Posted on 04/04/2009 7:39:19 AM PDT by JoeProBono
One of my recent tech tricks is to give the uninitiated a look at their home on Google Street View, the photos the search company posts on its mapping site. People are inevitably startled, and the word "creepy" comes up a lot.
It's even worse in other countries that apparently have a tighter definition of privacy. Canadian officials fear the practice may violate its laws, and the British are even tougher. What's described as an angry mob arose in an English village and forced a Google photo-snapping car to leave.
(Excerpt) Read more at usnews.com ...
Just for the hell of it, I zoomed into my old house and saw the new owner or whoever sitting on the front steps drinking a beer!
Does anyone have addresses on our great leaders such as Pelosi and Barbs boxer? Lets see how these socialists of the people live and how many immigrants are walking in their neihborhoods.

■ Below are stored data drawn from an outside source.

Lattice="8.5179 2.8393 -4.2139 -2.8393 8.5179 -4.2139 2.8393 8.5179 4.2139" pbc="T T T"
O 3.815 10.05 -6.728
O 6.063 12.02 -5.684
O 5.264 13.165 -5.698
O 2.563 8.379 -4.767
O 5.568 11.186 -4.65
Pb 3.178 11.54 -4.703
O 5.843 5.412 -4.548
Pb 6.27 14.744 -4.484
Pb -0.28 8.15 -4.278
Pb 5.738 8.733 -4.305
Pb 8.462 5.724 -4.204
Pb 8.12 17.726 -3.76
O 4.731 15.421 -3.105
O 1.513 4.328 -2.82
O -1.426 6.692 -2.778
O 4.351 9.906 -2.803
O 6.968 12.9 -2.765
O 4.158 6.997 -2.693
O 7.016 7.036 -2.673
O 7.117 9.982 -2.721
O 4.211 12.61 -2.654
Zr 2.941 14.242 -2.703
O 7.394 15.911 -2.701
O 4.533 4.036 -2.61
O 1.293 7.024 -2.57
Zr 8.582 8.598 -2.588
Zr 2.697 8.66 -2.56
Ti 0.173 11.586 -2.614
O 1.331 12.899 -2.644
Ti 5.511 5.853 -2.505
O 1.157 9.987 -2.506
Ti 5.664 11.492 -2.427
Zr 2.822 2.811 -2.287
Ti 0.065 5.53 -2.323
Zr 8.626 14.185 -2.314
Ti 5.469 17.093 -2.329
O 5.591 5.613 -0.683
O 3.124 14.504 -0.725
O 2.913 8.508 -0.566
O 9.074 8.512 -0.554
O -0.227 11.289 -0.58
O 5.773 11.347 -0.611
O 0.086 5.365 -0.515
Pb 2.926 5.978 -0.408
O 2.671 2.859 -0.316
Pb 5.47 8.707 -0.324
Pb 0.006 8.79 -0.245
Pb 8.286 11.453 -0.205
Pb 5.421 14.235 -0.245
Pb 2.895 11.369 -0.104
O 1.582 7.03 1.251
O 4.395 7.281 1.309
O 1.368 9.763 1.428
O 6.862 9.646 1.523
O 4.1 9.992 1.472
Ti 2.848 8.452 1.625
O 1.731 12.53 1.594
O 1.237 3.9 1.707
O 2.832 8.073 3.457

One Zr vacancy (O36Pb12Ti6Zr5, charge +3, atomic moments summing to 0.9 μB), loosely relaxed in HSE06:
59
Lattice="8.5179 2.8393 -4.2139 -2.8393 8.5179 -4.2139 2.8393 8.5179 4.2139" pbc="T T T"
O 6.83 12.509 -6.702
O 3.909 9.995 -6.617
O 5.633 12.135 -6.278
O 2.629 8.369 -4.638
O 5.785 5.514 -4.498
Pb 2.848 11.601 -4.507
Pb 5.962 14.481 -4.336
Pb -0.275 8.222 -4.188
Pb 5.734 8.613 -4.211
Pb 8.086 17.604 -3.75
O -1.492 6.694 -2.777
O 4.372 9.936 -2.753
O 7.066 10.048 -2.821
O 4.352 12.631 -2.835
O 4.495 15.569 -2.792
O 1.466 4.296 -2.677
O 7.482 4.252 -2.699
O 1.442 12.745 -2.687
O 7.036 12.782 -2.712
O 1.297 7.019 -2.571
O 4.197 6.984 -2.58
O 6.969 7.161 -2.613
O 1.182 9.931 -2.562
O 7.276 15.834 -2.643
O 4.501 4.078 -2.515
Zr 8.593 8.544 -2.511
Zr 2.729 8.66 -2.474
Zr 2.955 14.202 -2.52
Ti 5.582 5.843 -2.441
Ti 0.129 11.542 -2.395
Zr 2.839 2.797 -2.287
Ti 0.009 5.548 -2.329
Ti 5.695 11.401 -2.267
Zr 8.558 14.174 -2.264
Ti 5.503 17.076 -2.193
O 5.733 5.546 -0.617
O -0.002 11.395 -0.567
O -0.019 5.5 -0.524
O 2.91 8.487 -0.489
O 9.052 8.636 -0.53
O 5.719 11.349 -0.505
O 3.055 14.233 -0.549
O 2.722 2.747 -0.338
Pb 2.913 5.936 -0.303
Pb 0.154 2.939 -0.201
Pb 5.524 8.61 -0.123
Pb 0.052 8.68 -0.115
Pb 2.776 11.379 -0.051
Pb 5.417 14.237 -0.078
Pb 8.491 11.435 0.031
O 1.502 7.072 1.241
O 4.341 7.143 1.347
O 1.331 4.048 1.548
O 1.394 9.771 1.508
O 4.136 9.887 1.548
O 6.967 9.728 1.559
O 1.666 12.543 1.631
Ti 2.834 8.448 1.684
O 2.808 8.01 3.476

One Zr vacancy (O36Pb12Ti6Zr5, charge +2), loosely relaxed in HSE06:
59
Lattice="8.5179 2.8393 -4.2139 -2.8393 8.5179 -4.2139 2.8393 8.5179 4.2139" pbc="T T T"
O 4.054 9.883 -6.6
O 5.632 12.406 -6.262
O 5.79 5.655 -4.558
O 2.65 8.336 -4.617
Pb 2.911 11.503 -4.405
Pb 5.818 14.368 -4.314
Pb -0.435 8.512 -4.219
Pb 5.757 8.507 -4.164
Pb 8.286 17.407 -3.651
O 4.386 12.665 -2.892
O 7.326 4.305 -2.792
O -1.365 6.912 -2.753
O -1.731 9.973 -2.783
O 4.302 10.011 -2.794
O 4.369 15.63 -2.792
O 7.026 10.012 -2.712
O 7.026 12.742 -2.706
O 1.267 4.142 -2.624
O 4.392 4.213 -2.579
O 4.335 7.068 -2.589
O 7.098 7.118 -2.59
O 1.139 9.821 -2.555
O 1.507 12.599 -2.646
O 7.09 15.722 -2.56
O 1.449 6.901 -2.497
Zr 8.62 8.562 -2.453
Zr 2.921 14.173 -2.467
Ti 0.036 5.653 -2.357
Ti 5.636 5.76 -2.4
Zr 2.761 8.617 -2.434
Ti 0.058 11.46 -2.416
Zr 2.859 2.784 -2.322
Zr 8.493 14.158 -2.289
Ti 5.689 11.357 -2.234
Ti 5.551 17.017 -2.169
O 5.765 5.535 -0.604
O -0.11 5.555 -0.564
O -0.113 11.306 -0.621
O 2.944 8.538 -0.462
O 9.234 8.622 -0.535
O 5.581 11.343 -0.486
O 3.099 14.088 -0.519
O 2.78 2.687 -0.371
Pb 0.038 2.985 -0.173
Pb 2.866 5.802 -0.218
Pb 5.526 8.53 -0.056
Pb 0.052 8.68 -0.142
Pb 2.738 11.552 -0.109
Pb 5.53 14.219 -0.008
Pb 8.776 11.283 0.139
O 1.438 7.147 1.163
O 4.263 7.019 1.334
O 1.302 12.863 1.316
O 1.485 4.232 1.403
O 7.106 9.814 1.53
O 1.448 9.86 1.545
Ti 2.827 8.458 1.684
O 4.262 9.728 1.655
O 2.789 7.91 3.451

It can be a valuable tool with some legitimate uses. I frequently provide banks with drive-by valuation reports, and sometimes cannot see into a back yard to note amenities (deck, pool, shed, etc.). I can also zoom out to see proximity to highways, commercial uses, etc.
As far as just snooping, nope; don’t have time for that.
We saw my bro-in-law watering his lawn.
Whoever ‘volunteers’(?) for Google, or however it works, to take these close-up photos can play all sorts of games if they wanted to.
Funny that the English villagers would react this way, given that the Brits tolerate more video surveillance by their government than just about any other country on earth.
I don’t support satellite imagery where you could see into someone’s back yard, but why are people doing something in a location visible from public property at ground level if they don’t want it seen? I grant that there is a difference between the risk of an occasional passer-by seeing something and the thing being saved in perpetuity for billions worldwide to see. However where I live at least, Google just does the commercial roads and the collector streets in between neighborhoods and doesn’t go into the residential neighborhoods themselves. That seems reasonable and useful, actually.